PROBLEM
According to the mailing list thread about hadoop.fs.Path and Impala, what is the number of the issue created on the HDFS side?

EXCERPTED PASSAGE
Content starts

You are viewing a plain text version of this content. The canonical link for it is here.
Posted to dev@impala.apache.org by Barnabás Maidics <ba...@cloudera.com.INVALID> on 2018/08/01 14:01:02 UTC
Re: hadoop.fs.Path impacts on Impala
On Wed, Aug 1, 2018 at 11:17 AM Barnabás Maidics <
barnabas.maidics@cloudera.com> wrote:
> Hi Everyone!
>
> I'm an intern at Cloudera and analysing where the memory goes in Hive. I
> was looking at a heapdump with many partitions, and found a memory waste,
> that comes from HDFS.
>
> We store paths in hadoop.fs.Path objects. This uses java.net.URI that
> stores almost the same strings in 3 different objects (see image and
> further explanation at the link given below). I think it's a waste of
> memory and it could be reduced by replacing the URI objects. This is why
> I've created an issue on HDFS side (HDFS-13752
> <https://issues.apache.org/jira/browse/HDFS-13752>).
>
> I'm curious if you store these objects (hadoop.fs.Path), and if you do how
> much it effects the overall memory usage of Impala. It may be beneficial
> for you as well, if it can be replaced.
>
> Thanks,
>
> Barnabas Maidics
>
>
Re: hadoop.fs.Path impacts on Impala
Posted by Philip Zeyliger <ph...@cloudera.com.INVALID>.

Content ends

DATA
Content starts

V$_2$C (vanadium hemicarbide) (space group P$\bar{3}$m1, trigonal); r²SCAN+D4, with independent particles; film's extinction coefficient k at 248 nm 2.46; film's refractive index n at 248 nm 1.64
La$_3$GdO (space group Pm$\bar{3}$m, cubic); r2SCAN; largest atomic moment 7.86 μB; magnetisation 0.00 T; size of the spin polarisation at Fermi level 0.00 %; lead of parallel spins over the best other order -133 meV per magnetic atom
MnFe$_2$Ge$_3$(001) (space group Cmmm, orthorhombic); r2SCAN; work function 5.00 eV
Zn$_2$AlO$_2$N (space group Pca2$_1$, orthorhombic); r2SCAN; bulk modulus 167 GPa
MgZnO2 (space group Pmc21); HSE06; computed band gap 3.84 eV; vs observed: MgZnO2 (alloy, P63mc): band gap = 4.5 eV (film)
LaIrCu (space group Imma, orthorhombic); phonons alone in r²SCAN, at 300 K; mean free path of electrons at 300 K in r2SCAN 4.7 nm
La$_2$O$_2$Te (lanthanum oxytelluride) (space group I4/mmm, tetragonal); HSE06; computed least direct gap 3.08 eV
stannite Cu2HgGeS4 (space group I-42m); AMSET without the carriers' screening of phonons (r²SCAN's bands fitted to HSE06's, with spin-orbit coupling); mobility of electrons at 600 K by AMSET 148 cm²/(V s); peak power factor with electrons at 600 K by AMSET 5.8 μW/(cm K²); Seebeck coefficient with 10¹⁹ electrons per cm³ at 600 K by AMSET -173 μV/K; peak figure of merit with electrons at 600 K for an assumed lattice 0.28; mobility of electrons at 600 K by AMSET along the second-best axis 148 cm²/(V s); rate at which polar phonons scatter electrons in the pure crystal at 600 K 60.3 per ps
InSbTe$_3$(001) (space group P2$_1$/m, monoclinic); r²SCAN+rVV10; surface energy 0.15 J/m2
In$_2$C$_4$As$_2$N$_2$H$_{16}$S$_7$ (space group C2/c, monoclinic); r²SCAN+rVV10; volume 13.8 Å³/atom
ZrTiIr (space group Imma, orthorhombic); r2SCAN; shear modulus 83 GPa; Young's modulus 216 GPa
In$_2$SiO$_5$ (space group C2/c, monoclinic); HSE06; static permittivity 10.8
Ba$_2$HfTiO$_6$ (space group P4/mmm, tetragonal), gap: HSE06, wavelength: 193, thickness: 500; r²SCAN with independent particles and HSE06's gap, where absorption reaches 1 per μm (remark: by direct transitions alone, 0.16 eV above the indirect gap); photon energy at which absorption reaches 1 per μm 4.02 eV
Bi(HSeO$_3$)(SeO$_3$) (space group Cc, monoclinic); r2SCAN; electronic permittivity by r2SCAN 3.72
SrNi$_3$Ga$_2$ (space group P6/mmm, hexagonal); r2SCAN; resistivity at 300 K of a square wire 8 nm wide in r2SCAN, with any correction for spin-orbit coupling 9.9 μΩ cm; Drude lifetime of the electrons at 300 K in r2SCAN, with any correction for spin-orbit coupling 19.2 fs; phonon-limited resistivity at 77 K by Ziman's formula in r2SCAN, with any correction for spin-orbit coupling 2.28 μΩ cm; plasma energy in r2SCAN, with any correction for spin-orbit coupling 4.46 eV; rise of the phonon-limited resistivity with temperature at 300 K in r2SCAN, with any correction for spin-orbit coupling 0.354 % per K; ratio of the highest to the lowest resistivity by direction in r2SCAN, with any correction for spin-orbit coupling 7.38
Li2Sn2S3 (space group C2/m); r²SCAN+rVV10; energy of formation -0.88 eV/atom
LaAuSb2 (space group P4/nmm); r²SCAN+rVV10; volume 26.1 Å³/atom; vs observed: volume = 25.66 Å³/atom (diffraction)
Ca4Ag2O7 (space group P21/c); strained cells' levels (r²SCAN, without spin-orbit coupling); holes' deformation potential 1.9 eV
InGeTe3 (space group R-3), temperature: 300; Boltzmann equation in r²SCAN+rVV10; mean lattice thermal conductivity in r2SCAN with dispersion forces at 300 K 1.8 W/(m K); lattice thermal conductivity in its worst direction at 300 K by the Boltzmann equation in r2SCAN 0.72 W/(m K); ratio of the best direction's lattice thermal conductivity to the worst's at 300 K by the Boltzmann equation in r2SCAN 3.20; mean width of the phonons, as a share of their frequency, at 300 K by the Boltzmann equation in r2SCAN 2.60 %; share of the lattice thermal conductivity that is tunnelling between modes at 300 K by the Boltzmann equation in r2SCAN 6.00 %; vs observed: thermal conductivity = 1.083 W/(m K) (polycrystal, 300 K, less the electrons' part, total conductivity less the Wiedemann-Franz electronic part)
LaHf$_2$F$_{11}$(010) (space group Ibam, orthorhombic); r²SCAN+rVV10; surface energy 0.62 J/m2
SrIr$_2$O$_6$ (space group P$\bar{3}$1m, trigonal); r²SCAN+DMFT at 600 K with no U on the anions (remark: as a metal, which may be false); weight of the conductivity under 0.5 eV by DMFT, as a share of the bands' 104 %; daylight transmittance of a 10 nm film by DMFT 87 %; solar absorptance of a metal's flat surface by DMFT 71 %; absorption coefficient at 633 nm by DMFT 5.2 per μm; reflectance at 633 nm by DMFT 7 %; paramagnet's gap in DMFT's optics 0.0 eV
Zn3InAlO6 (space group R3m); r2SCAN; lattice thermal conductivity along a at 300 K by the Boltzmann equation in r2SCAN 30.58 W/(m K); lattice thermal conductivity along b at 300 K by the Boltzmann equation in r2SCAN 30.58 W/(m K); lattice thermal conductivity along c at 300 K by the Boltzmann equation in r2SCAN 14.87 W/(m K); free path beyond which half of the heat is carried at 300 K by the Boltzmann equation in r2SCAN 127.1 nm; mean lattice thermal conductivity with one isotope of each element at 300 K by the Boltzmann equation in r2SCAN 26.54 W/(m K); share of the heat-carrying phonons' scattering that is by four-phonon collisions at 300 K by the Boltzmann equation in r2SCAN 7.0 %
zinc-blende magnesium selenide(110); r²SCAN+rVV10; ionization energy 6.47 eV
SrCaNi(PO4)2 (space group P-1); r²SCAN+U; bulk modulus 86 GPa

Content ends

FINISHED TASK
HDFS-13752